4. The Company will pay you a performance bonus equivalent to achievement of
your target bonus level (30%) for twenty-four (24) months. Again, this
payment will be based upon your current, monthly, gross compensation rate
of $16,068.00, a total of $115,690.00.
4(A).The Company will provide you severance (payment of the amounts due in
paragraphs 3 and 4 above) in the form of salary continuation. The amounts
due will be paid as follows (based on a present value of the amounts in
paragraphs 3 and 4 above):
Date to be Paid Amount to be Paid
--------------- -----------------
May 15, 1999 $271,389.00
January 15, 2000 $38,750.00
April 15, 2000 $38,750.00
January 15, 2001 $41,000.00
April 15, 2001 $41,000.00
January 15, 2002 $43,750.00
April 15, 2002 $43,750.00
January 15, 2003 $11,750.00
April 15, 2003 $11,750.00
During this period, all payments will be taxed at the regular rates then
applicable.
5. You will be paid for all accrued but unused paid time off (PTO) which
presently is a total of 288 hours. This is equivalent to $26,698.00. The
payment will be in the form of a single lump sum.
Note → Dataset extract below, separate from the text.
Relaxed structures from a DFT study of the fcc Cu(111) / 7 atomic planes of Ti-terminated rock-salt TiN(111) / fcc Cu(111) junction

They can include metastable forms and reference structures, such as a clean host or a free molecule. Learned potentials proposed many of the starting structures, and made any amorphous part.

The stack (Cu128N27Ti36), relaxed in r2SCAN under constraints:
191
Lattice="9.0703 0 0 -4.5351 7.8551 0 0 0 42" pbc="T T F"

6. The Company will provide you a lump sum in the gross amount of $26,000.00
in consideration of travel expenses you may incur in resolving pension
issues in Brazil, as well as costs that may be incurred as a result of your
relocation to Brazil or alternate location.
7. The Company will provide you a lump sum in the gross amount of $20,000.00
in consideration of expenses you may incur in the search for alternate
employment.
8. The Company will provide you a lump sum in the gross amount of $5,000.00 in
consideration of expenses you may incur for legal and/or financial planning
services associated with the termination of your employment.
9. All lump sum amounts noted above in paragraphs #3 through #8, will be paid
to you within thirty (30) days of the expiration of the revocation of this
Agreement and will be taxed as required by law.
10. Your health & dental benefits will be terminated on 30 April 1999. You will
be eligible, if you wish, to continue health insurance coverage, for these
two benefits, through our group health plan as provided under applicable
federal law (COBRA), which permits an additional eighteen (18) months of
benefit continuation at employee expense. If you elect this continuation
coverage, the Company will pay the employee premiums for this coverage on
your behalf until the earlier to occur of:
i) your participation in an alternate Company benefit plan; or
ii) eighteen months following 30 April 1999.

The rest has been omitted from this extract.